*** READING TEXT ***

The following drawing won the competition for the best image that should represent Ukraine on the Ukrainian Google page:
The whole thing is just offensive. I have the following questions to ask of the creators of this monstrosity:
1) Why is a church positioned right in the midst of the picture? Religion plays a very insignificant role in the lives of the absolute majority of Ukrainians.
2) Why is the church Russian Orthodox and why is its architecture so obviously Russian? Churches in Ukraine don’t look like that, not even in the heavily Russianized Eastern part of the country. Our Ukrainian churches look very different. They are not white. If one truly needed to stick a church in there, why not use an example of the amazing Ukrainian baroque in there?
Besides, among the puny number of people in Ukraine who practice a religion, many are Catholic. This isn’t a uniformly Russian Orthodox country.
3) Why is the man wearing sharovary (the traditional folk costume that obviously has not been worn by anybody in the country for centuries)? Note that the woman has modern attire. What is the message here? That Ukrainian men are outdated and women are modern?
4) Also, why is the woman kneeling in this awkward position while the man is patting her down like a household pet? Have the creators of this crappy drawing actually met any Ukrainian families? Historically, this kind of dynamic never existed in Ukraine. As long as there has been Ukraine and records of its daily life have been kept, no evidence of this pathetic female subjection to the husband, the children and the church has existed.
5) Why is Ukraine presented as exclusively agrarian? The image of Ukraine as a country of peasants was promoted heavily in the USSR. Only the works of literature that were set in the country-side were allowed to be published. If, say, a 19-century author had written 5 novels set in a city and 3 short stories set in a village, only the short stories would be reprinted in the USSR and taught to school-children. This was part of a very successful effort of convincing Ukrainians that we were backwards, uncouth country bumpkins.

*** End of READING TEXT ***

> _TASK TO CARRY OUT_
According to the text about the drawing chosen for the Ukrainian Google page, what is the man in the picture wearing?

*** PROVIDED DATA ***

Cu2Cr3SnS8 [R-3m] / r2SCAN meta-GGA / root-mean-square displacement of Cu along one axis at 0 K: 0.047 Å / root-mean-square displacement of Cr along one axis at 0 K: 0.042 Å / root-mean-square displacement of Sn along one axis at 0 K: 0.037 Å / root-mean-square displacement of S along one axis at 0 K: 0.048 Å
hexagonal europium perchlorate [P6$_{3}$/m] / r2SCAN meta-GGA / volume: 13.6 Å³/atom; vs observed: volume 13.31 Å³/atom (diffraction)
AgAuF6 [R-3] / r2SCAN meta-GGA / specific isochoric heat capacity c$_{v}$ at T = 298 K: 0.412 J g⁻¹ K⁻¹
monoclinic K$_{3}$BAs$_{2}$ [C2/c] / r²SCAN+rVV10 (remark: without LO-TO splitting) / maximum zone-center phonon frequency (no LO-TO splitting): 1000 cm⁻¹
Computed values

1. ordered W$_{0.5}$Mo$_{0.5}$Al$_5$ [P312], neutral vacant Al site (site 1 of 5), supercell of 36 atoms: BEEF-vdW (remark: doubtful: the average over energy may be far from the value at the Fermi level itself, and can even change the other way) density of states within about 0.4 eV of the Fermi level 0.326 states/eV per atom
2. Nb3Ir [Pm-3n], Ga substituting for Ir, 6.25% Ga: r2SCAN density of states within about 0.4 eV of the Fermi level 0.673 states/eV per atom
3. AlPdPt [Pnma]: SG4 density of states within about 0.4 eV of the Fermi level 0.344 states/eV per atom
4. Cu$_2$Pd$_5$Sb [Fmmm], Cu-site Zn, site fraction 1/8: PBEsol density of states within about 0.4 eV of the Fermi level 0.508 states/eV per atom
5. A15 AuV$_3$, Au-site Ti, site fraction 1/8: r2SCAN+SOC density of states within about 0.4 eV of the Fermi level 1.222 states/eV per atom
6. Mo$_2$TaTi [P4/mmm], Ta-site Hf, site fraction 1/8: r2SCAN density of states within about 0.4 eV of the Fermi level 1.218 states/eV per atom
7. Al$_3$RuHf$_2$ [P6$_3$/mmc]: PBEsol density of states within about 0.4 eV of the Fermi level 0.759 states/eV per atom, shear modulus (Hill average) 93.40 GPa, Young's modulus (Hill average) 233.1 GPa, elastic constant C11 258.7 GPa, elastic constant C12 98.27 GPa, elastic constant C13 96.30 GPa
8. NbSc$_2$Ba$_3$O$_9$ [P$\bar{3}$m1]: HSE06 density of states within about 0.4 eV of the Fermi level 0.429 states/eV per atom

*** End of PROVIDED DATA ***
*** PROVIDED DATA ***

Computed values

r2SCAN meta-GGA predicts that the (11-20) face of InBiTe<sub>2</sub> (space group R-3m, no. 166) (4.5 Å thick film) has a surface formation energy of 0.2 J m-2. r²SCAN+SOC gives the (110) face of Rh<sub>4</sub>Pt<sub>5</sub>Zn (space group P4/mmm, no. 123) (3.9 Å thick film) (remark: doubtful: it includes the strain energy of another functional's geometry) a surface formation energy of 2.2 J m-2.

*** End of PROVIDED DATA ***
*** PROVIDED DATA ***

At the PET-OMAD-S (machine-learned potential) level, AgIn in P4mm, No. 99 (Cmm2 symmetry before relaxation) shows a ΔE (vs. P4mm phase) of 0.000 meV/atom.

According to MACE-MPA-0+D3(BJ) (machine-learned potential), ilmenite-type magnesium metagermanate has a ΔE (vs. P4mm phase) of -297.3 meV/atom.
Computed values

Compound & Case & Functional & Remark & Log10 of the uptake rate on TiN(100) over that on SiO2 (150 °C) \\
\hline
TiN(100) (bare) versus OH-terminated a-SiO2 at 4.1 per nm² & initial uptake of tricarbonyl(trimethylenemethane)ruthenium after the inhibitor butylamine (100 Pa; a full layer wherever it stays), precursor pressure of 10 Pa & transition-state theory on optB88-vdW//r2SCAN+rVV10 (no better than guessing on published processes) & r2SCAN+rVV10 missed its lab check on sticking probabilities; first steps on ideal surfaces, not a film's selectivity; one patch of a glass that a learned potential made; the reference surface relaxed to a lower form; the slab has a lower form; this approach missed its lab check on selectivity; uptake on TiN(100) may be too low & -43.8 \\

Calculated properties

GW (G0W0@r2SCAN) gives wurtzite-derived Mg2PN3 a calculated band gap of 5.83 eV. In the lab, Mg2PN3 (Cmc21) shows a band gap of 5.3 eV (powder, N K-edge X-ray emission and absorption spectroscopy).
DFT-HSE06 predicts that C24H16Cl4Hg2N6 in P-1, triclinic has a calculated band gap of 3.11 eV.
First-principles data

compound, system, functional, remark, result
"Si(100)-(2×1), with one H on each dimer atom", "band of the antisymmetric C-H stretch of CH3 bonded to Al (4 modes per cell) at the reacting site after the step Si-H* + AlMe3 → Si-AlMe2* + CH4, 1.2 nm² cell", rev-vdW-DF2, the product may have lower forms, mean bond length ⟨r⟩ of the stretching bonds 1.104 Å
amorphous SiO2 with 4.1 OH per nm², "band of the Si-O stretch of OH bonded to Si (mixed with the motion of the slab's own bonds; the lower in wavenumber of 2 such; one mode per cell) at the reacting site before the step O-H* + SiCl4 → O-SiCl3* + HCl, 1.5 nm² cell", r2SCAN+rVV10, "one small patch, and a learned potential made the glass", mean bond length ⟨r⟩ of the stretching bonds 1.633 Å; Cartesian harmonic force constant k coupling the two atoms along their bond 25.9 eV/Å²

*** End of PROVIDED DATA ***

> _FINAL ANSWER_
Sharovary, the traditional folk costume.